Milan: An Italian village submerged for 70 years has resurfaced after authorities drained Lago di Resia for maintenance works.
The lake in South Tyrol, the Alpine region bordering Austria and Switzerland, is famed for its solitary 14th-century bell tower that emerges from the water.
For decades the lonely steeple has provided a final, almost fairytale-like memory of the village of Curon, flooded in 1950 to create a hydroelectric power plant.
In recent years the village – once home to hundreds of people – has inspired a book, Io resto qui by Marco Balzano, and spawned the hit Netflix series, Curon.
The post-war project saw the construction of a dam and the merging of three lakes to flood an area of more than 500 hectares.
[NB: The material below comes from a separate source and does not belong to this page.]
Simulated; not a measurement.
{"material": "amorphous Al₂Zn₂O₅ on 4H-SiC", "family": "amorphous insulators on GaN and silicon carbide", "design": {"channel": "4H-SiC", "host": "Al", "guest": "Zn", "share": 0.5, "nitrogen": 0}, "what": "one periodic stack of amorphous Al₂Zn₂O₅ and 4H-SiC(0001), with two interfaces", "formula": "Al28Zn28C120H24O82Si120", "method": "Quenched from the melt with the learned potential PET-MAD, and partly relaxed in r²SCAN with the channel's inner planes held. The barriers use this stack's line-up, HSE06 edges for the channel, and dielectric-dependent PBE0 edges for the vibrating glass. The channel is two mirrored halves, whose backs are capped with hydrogen and face each other across a gap.", "check_against_measurements": {"summary": "Barriers for holes were compared with 18 photoemission values from three groups, mostly of simple oxides on GaN. A change of insulator within one group's values was 0.63 eV off, against 1.03 eV for predicting no change, but among the metal oxides alone it was hardly better than predicting no change. Barriers for electrons failed the same check (1.6 eV off, no better than no change), and oxynitrides, the interface's own dipole and the other properties are unchecked.", "properties": {"barrier for holes": {"bar": "missed, with an error in a change of 0.63 eV, where 0.5 was allowed and predicting no change gives 1.03", "least_change_taken_as_resolved": "0.65 eV"}}, "failed": {"barrier for electrons": "an error in a change of 1.63 eV, against a bar of 0.50 and 1.60 for predicting no change"}}, "known_limit": "Against 12 measured cases on GaN and SiC, ten of this method's conduction edges were within about 0.8 eV, as often high as low. MgO's was about 3 eV too low, and that of an oxide of Al and Ti 1.5 eV too high. So a change in the barrier for electrons between insulators was no better than predicting none.", "caveats": ["By our own rule, a cell is partly crystallised if its cations' strongest Bragg peak is over half a perfect crystal's. Glassy ones have 0.15 to 0.4 of it, and some lie between.", "The hybrid's gaps of these glasses can miss those of real films by about 2 eV either way. Silica's is 9.9 eV against a measured 8.9 (Afanas'ev and Stesmans, 2000), and MgO's barriers on GaN are 2.3 eV for holes and 0.1 for electrons, against a measured 1.2 and 2.8 (Supardan and colleagues, 2019)."], "against_photoemission": "This very pair wasn't compared. In the check's Al₂O₃ on 4H-SiC, the insulator's conduction edge over the channel's valence edge is 0.82 eV below one group's measured value, and the barrier for holes is 0.71 eV above one group's measured value. In the check's Al₂Hf₂O₇ on 4H-SiC, the insulator's conduction edge over the channel's valence edge is 0.24 eV below one group's measured value, and the barrier for holes is 1.01 eV above one group's measured value. This design may miss by another amount.", "quench_ps": 13.8, "partly_crystallised": false, "strongest_bragg_peak_of_the_cations": 0.191, "barriers_ev": {"electrons": -0.161, "holes": 2.324}, "r2scan_gap_at_one_k_point_ev": 2.347, "largest_force_left_ev_angstrom": 0.166, "structure_from_learned_potential": {"lattice_angstrom": [[9.228, 5.328, 0.0], [-9.228, 5.328, 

0.1596], ["N", 0.8333, 0.6667, 0.1596], ["N", 0.8333, 0.1667, 0.1596], ["Ga", 0.0, 0.5, 0.1967], ["Ga", 0.1667, 0.8333, 0.1967], ["Ga", 0.0, 0.0, 0.1967], ["Ga", 0.1667, 0.3333, 0.1967], ["Ga", 0.3333, 0.6667, 0.1967], ["Ga", 0.3333, 0.1667, 0.1967], ["Ga", 0.5, 0.5, 0.1967], ["Ga", 0.6667, 0.8333, 0.1967], ["Ga", 0.5, 0.0, 0.1967], ["Ga", 0.6667, 0.3333, 0.1967], ["Ga", 0.8333, 0.6667, 0.1967], ["Ga", 0.8333, 0.1667, 0.1967], ["N", 0.1667, 0.6667, 0.2088], ["N", 0.3333, 1.0, 0.2088], ["N", 0.1667, 0.1667, 0.2088], ["N", 0.3333, 0.5, 0.2088], ["N", 0.5, 0.8333, 0.2088], ["N", 0.5, 0.3333, 0.2088], ["N", 0.6667, 0.6667, 0.2088], ["N", 0.8333, 1.0, 0.2088], ["N", 0.6667, 0.1667, 0.2088], ["N", 0.8333, 0.5, 0.2088], ["N", 0.0, 0.8333, 0.2088], ["N", 1.0, 0.3333, 0.2088], ["H", 0.3333, 1.0, 0.2281], ["H", 0.1667, 0.1667, 0.2281], ["H", 0.3333, 0.5, 0.2281], ["H", 0.5, 0.8333, 0.2281], ["H", 0.6667, 0.6667, 0.2281], ["H", 0.6667, 0.1667, 0.2281], ["H", 0.8333, 0.5, 0.2281], ["H", 0.0, 0.8333, 0.2281], ["H", 1.0, 0.3333, 0.2281], ["O", 0.8791, 0.7492, 0.748], ["O", 0.0686, 0.8231, 0.9271], ["Sr", 0.2463, 0.3292, 0.657], ["O", 0.161, 0.7717, 0.7898], ["O", 0.1713, 0.6952, 0.8734], ["Sr", 0.8944, 0.9468, 0.7806], ["O", 0.3136, 0.1644, 0.9617], ["Sr", 0.2875, 0.6478, 0.7717], ["Sr", 0.1296, 0.1403, 0.8408], ["O", 0.8133, 0.0799, 0.7573], ["O", 0.6488, 0.163, 0.6852], ["O", 0.5412, 0.0889, 0.6216], ["O", 0.7569, 0.4906, 0.6827], ["O", 0.7609, 0.1074, 0.5686], ["La", 0.5776, 0.2767, 0.6523], ["O", 0.5396, 0.4484, 0.7263], ["O", 0.2668, 0.8687, 0.5617], ["O", 0.905, 0.4199, 0.7294], ["O", 0.3279, 0.7327, 0.609], ["Sr", 0.9223, 0.5482, 0.7765], ["Sr", 0.6255, 0.3509, 0.8246], ["O", 0.7215, 0.7483, 0.9191], ["Sr", 0.1226, 0.3529, 0.8883], ["O", 0.9821, 0.4275, 0.9112], ["O", 0.0983, 0.2763, 0.9625], ["Sr", 0.0857, 0.5031, 0.6298], ["Sr", 0.0842, 0.0349, 0.9443], ["N", 0.2363, 0.7525, 0.7263], ["Sr", 0.8485, 0.923, 0.8895], ["Sr", 0.138, 0.6024, 0.8299], ["O", 0.6463, 0.3704, 0.8745], ["Sr", 0.6307, 0.5977, 0.8846], ["Sr", 0.3931, 0.2683, 0.8807], ["O", 0.6674, 0.3819, 0.7753], ["O", 0.9213, 0.8297, 0.6875], ["Sr", 0.8482, 0.929, 0.7228], ["O", 0.2479, 0.4027, 0.6133], ["Sr", 0.06, 0.7322, 0.5864], ["Sr", 0.5862, 0.7879, 0.949], ["Sr", 0.611, 0.1172, 0.8726], ["Sr", 0.3279, 0.6368, 0.6931], ["Sr", 0.2017, 0.9215, 0.754], ["Sr", 0.9213, 0.7541, 0.8285], ["O", 0.593, 0.7813, 0.7145], ["O", 0.5595, 0.5573, 0.9657], ["Sr", 0.3391, 0.4321, 0.9452], ["Sr", 0.2587, 0.2272, 0.5884], ["O", 0.3897, 0.728, 0.8181], ["Sr", 0.9003, 0.5205, 0.8776], ["La", 0.1597, 0.0027, 0.6924], ["O", 0.3752, 0.4815, 0.7738], ["N", 0.2181, 0.8268, 0.7092], ["Sr", 0.4866, 0.9342, 0.5839], ["Sr", 0.8937, 0.3584, 0.6822], ["Sr", 0.6305, 0.5886, 0.7671], ["Sr", 0.8037, 0.633, 0.9467], ["O", 0.1236, 0.3784, 0.8422], ["Sr", 0.0151, 0.2981, 0.7473], ["Sr", 0.8438, 0.6866, 0.6463], ["Sr", 0.2868, 0.5611, 0.5785], ["Sr", 0.6534, 0.3153, 0.7245], ["Sr", 0.6378, 0.1416, 0.7744], ["Sr", 0.8163, 0.9206, 0.5861], ["Sr", 0.3952, 0.7163, 0.8813], ["N", 0.6336, 0.8929, 0.8685], ["O", 0.5778, 0.7738, 0.5661], ["Sr", 0.3579, 0.2812, 0.7517], ["O", 0.8434, 0.7096, 0.5677], ["O", 0.3857, 0.296, 0.835], ["O", 0.3991, 0.4249, 0.5623], ["O", 0.318, 0.1443, 0.6584], ["Sr", 0.6271, 0.5331, 0.5859], ["O", 0.7265, 0.8309, 0.6271], ["La", 0.6457, 0.893, 0.8261], ["N", 0.8426, 0.8409, 0.9773], ["O", 0.6845, 0.3335, 0.9616], ["Sr", 0.8935, 0.315, 0.9498], ["O", 0.0619, 0.4407, 0.7839], ["O", 0.6693, 0.4505, 0.6238], ["O", 0.8521, 0.2876, 0.6381], ["O", 0.6371, 0.3447, 0.5657], ["O", 0.4549, 0.8339, 0.6653], ["O", 0.1078, 0.1098, 0.8897], ["O", 0.1527, 0.9387, 0.8409], ["O", 0.8866, 0.7386, 0.872], ["Sr", 0.4878, 0.1372, 0.9407], ["Sr", 0.308, 0.8907, 0.6413], ["Sr", 0.9502, 0.6499, 0.7133], ["Sr", 0.4822, 0.6824, 0.6346], ["N", 0.3756, 0.4909, 0.8971], ["O", 0.3987, 0.0531, 0.895], ["O", 0.8893, 0.5119, 0.8267], ["O", 0.0545, 0.0513, 0.5673], ["O", 0.4512, 0.0892, 0.7444], ["Sr", 0.5061, 0.955, 0.7098], ["La", 0.1526, 0.8924, 0.8854], ["La", 0.6281, 0.6093, 0.6967], ["O", 0.3338, 0.6483, 0.9609], ["Sr", 0.3548, 0.4785, 0.8194], ["O", 0.4509, 0.5291, 0.6696], ["O", 0.033, 0.5101, 0.5695], ["N", 0.6141, 0.1061, 0.8216], ["N", 0.1291, 0.1031, 0.7276], ["Sr", 0.6915, 0.0321, 0.6488], ["O", 0.9904, 0.5435, 0.9657], ["Sr", 0.9152, 0.2732, 0.8173], ["O", 0.0568, 0.7178, 0.6309], ["Sr", 0.7628, 0.2913, 0.5964], ["Sr", 0.1524, 0.6577, 0.935], ["Sr", 0.339, 0.9356, 0.8204], ["O", 0.9101, 0.0501, 0.8194], ["O", 0.7234, 0.7414, 0.8039], ["O", 0.5508, 0.9924, 0.9625], ["O", 0.1372, 0.4612, 0.671]]}, "structure_after_r2scan": {"lattice_angstrom": [[9.567, 5.524, 0.0], [-9.567, 5.524, 0.0], [0.0, 0.0, 52.825]], "sites_fractional": [["Ga", 0.9997, 0.4981, 0.5353], ["Ga", 0.1866, 0.8423, 0.5286], ["Ga", 0.0152, 0.0026, 0.534], ["Ga", 0.1523, 0.3303, 0.5373], ["Ga", 0.3328, 0.6686, 0.5212], ["Ga", 0.332, 0.1743, 0.5224], ["Ga", 0.4913, 0.4945, 0.5319], ["Ga", 0.6558, 0.8232, 0.5332], ["Ga", 0.4791, 0.9906, 0.5287], ["Ga", 0.6649, 0.3296, 0.5334], ["Ga", 0.8386, 0.6714, 0.5335], ["Ga", 0.8241, 0.1542, 0.5356], ["N", 0.1625, 0.6645, 0.5181], ["N", 0.3322, 0.0103, 0.5145], ["N", 0.1639, 0.1711, 0.5183], ["N", 0.3288, 0.4993, 0.5185], ["N", 0.5008, 0.8367, 0.5172], ["N", 0.5036, 0.3365, 0.5182], ["N", 0.6644, 0.6617, 0.5203], ["N", 0.8344, 0.9908, 0.522], ["N", 0.6574, 0.1569, 0.5208], ["N", 0.8342, 0.5006, 0.5211], ["N", 0.0105, 0.8345, 0.5202], ["N", 0.9862, 0.3271, 0.5209], ["Ga", 0.162, 0.6647, 0.4809], ["Ga", 0.3334, 0.0003, 0.479], ["Ga", 0.1628, 0.167, 0.4816], ["Ga", 0.3322, 0.4958, 0.4817], ["Ga", 0.5037, 0.8361, 0.4805], ["Ga", 0.5038, 0.3362, 0.4813], ["Ga", 0.667, 0.6662, 0.4832], ["Ga", 0.834, 0.9995, 0.4841], ["Ga", 0.6675, 0.1667, 0.4833], ["Ga", 0.8343, 0.5006, 0.4837], ["Ga", 0.0002, 0.8338, 0.4829], ["Ga", 0.9975, 0.3323, 0.484], ["N", 0.0, 0.5, 0.4699], ["N", 0.1667, 0.8333, 0.4699], ["N", 0.0, 0.0, 0.4699], ["N", 0.1667, 0.3333, 0.4699], ["N", 0.3333, 0.6667, 0.4699], ["N", 0.3333, 0.1667, 0.4699], ["N", 0.5, 0.5, 0.4699], ["N", 0.6667, 0.8333, 0.4699], ["N", 0.5, 0.0, 0.4699], ["N", 0.6667, 0.3333, 0.4699], ["N", 0.8333, 0.6667, 0.4699], ["N", 0.8333, 0.1667, 0.4699], ["Ga", 0.0, 0.5, 0.4328], ["Ga", 0.1667, 0.8333, 0.4328], ["Ga", 0.0, 0.0, 0.4328], ["Ga", 0.1667, 0.3333, 0.4328], ["Ga", 0.3333, 0.6667, 0.4328], ["Ga", 0.3333, 0.1667, 0.4328], ["Ga", 0.5, 0.5, 0.4328], ["Ga", 0.6667, 0.8333, 0.4328], ["Ga", 0.5, 0.0, 0.4328], ["Ga", 0.6667, 0.3333, 0.4328], ["Ga", 0.8333, 0.6667, 0.4328], ["Ga", 0.8333, 0.1667, 0.4328], ["N", 0.1667, 0.6667, 0.4207], ["N", 0.3333, 1.0, 0.4207], ["N", 0.1667, 0.1667, 0.4207], ["N", 0.3333, 0.5, 0.4207], ["N", 0.5, 0.8333, 0.4207], ["N", 0.5, 0.3333, 0.4207], ["N", 0.6667, 0.6667, 0.4207], ["N", 0.8333, 1.0, 0.4207], ["N", 0.6667, 0.1667, 0.4207], ["N", 0.8333, 0.5, 0.4207], ["N", 0.0, 0.8333, 0.4207], ["N", 1.0, 0.3333, 0.4207], ["Ga", 0.1667, 0.6667, 0.3836], ["Ga", 0.3333, 1.0, 0.3836], ["Ga", 0.1667, 0.1667, 0.3836], ["Ga", 0.3333, 0.5, 0.3836], ["Ga", 0.5, 0.8333, 0.3836], ["Ga", 0.5, 0.3333, 0.3836], ["Ga", 0.6667, 0.6667, 0.3836], ["Ga", 0.8333, 1.0, 0.3836], ["Ga", 0.6667, 0.1667, 0.3836], ["Ga", 0.8333, 0.5,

The artificial lake also flooded more than 160 homes and displaced the village’s inhabitants, many of whom left against their will.
Now, more than 70 years later, Lake Resia has been partially emptied for maintenance work and the ghostly remains of the submerged village have come to light.
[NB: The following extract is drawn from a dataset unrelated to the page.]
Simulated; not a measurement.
{"formula": "Mg6Rh2Au", "space_group": "P-3m1", "property": "electric field gradients and quadrupole couplings", "method": {"name": "r²SCAN", "program": "dft", "known_error": "In our tests on 74 crystals, 83 quadrupole couplings of various elements lay typically 10% from the measured ones, and within 25% four times in five, though small ones can be far off."}, "notes": ["The gradients are for atoms at rest. Vzz is the tensor's principal value of largest size. A coupling is the size of eQVzz/h, for the isotope's tabulated quadrupole moment Q (Stone, IAEA, INDC(NDS)-0833, 2021). A site's number counts its element's sites in the structure's order. The gradients are calculated with harder PAW data than usual, which can change the gradients at elements other than Au by about a tenth.", "Spin–orbit coupling is left out, which can move the gradients at and beside Au. In our tests it moved some heavy elements' by next to nothing, and Bi's in Bi₂Se₃ by over half."], "caution": "Some of these results are doubtful; see the notes after them.", "structure": {"cell": {"a": 4.562, "c": 8.534}, "sites": [["Mg", "2c", 0, 0, 0.3063], ["Mg", "2d", "1/3", "2/3", 0.0971], ["Mg", "2d", "1/3", "2/3", 0.4395], ["Rh", "2d", "1/3", "2/3", 0.7601], ["Au", "1a", 0, 0, 0]], "relaxed_in": "r²SCAN", "starting_structure": "a calculated one from the Alexandria database"}, "values": {"sites": {"Mg1": {"Vzz_1e21_V_per_m2": 0.96, "asymmetry": 0.0, "isotope": "25Mg", "quadrupole_coupling_size_MHz": 4.61, "highest_NQR_line_MHz": 1.38}, "Mg2": {"Vzz_1e21_V_per_m2": 0.56, "asymmetry": 0.0, "isotope": "25Mg", "quadrupole_coupling_size_MHz": 2.7, "highest_NQR_line_MHz": 0.81}, "Mg3": {"Vzz_1e21_V_per_m2": -1.15, "asymmetry": 0.0, "isotope": "25Mg", "quadrupole_coupling_size_MHz": 5.53, "highest_NQR_line_MHz": 1.66}, "Rh": {"Vzz_1e21_V_per_m2": -1.42, "asymmetry": 0.0}}}, "ground_state": {"method": "r²SCAN", "program": "dft", "energy_above_hull_meV_per_atom": 65, "magnetic_order": "none"}, "notes_on_the_results": {"notes": ["By Löwdin's projections, Au's d orbitals hold 9.82 electrons, and dxy + dx²−y² − (dxz + dyz)/2 − dz² is 0.00, with z along the axis of Vzz. These counts move charge from anions to cations, so they compare only between sites with like neighbours, and to about 0.03 electron. A positive imbalance makes Vzz more positive, but uneven p orbitals, which aren't counted, often outweigh it.", "At Mg1, Mg2, Mg3 and Rh, a coarser mesh of k-points may change the gradient by up to a quarter, or by 0.04 × 10²¹ V/m² where it is small."]}, "run_times": {"this_property": ["r²SCAN single point with electric field gradients, 2 runs (9 atoms, 800 eV cutoff): 32 s (1,536 k-points) and 76 s (3,087 k-points) on 16 vCPUs (Intel Xeon).", "r²SCAN single point (9 atoms, 726 k-points): 41 s on 4 vCPUs (Intel Xeon).", "Together these used 32 vCPU-minutes."]}}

Locals have been documenting the eerie sight of old cellars, walls, steps and rubble hidden for decades.
Each year the lake attracts hordes of tourists and hikers who in winter can cross the frozen waters to reach the tower, the only visible remains of the Romanesque church of S. Anna.
The lake is also home to a curious legend: on certain days the bells of the church tower can still be heard ringing from the bottom of Lake Resia (the bells were in fact removed in 1950 but it’s still a great legend).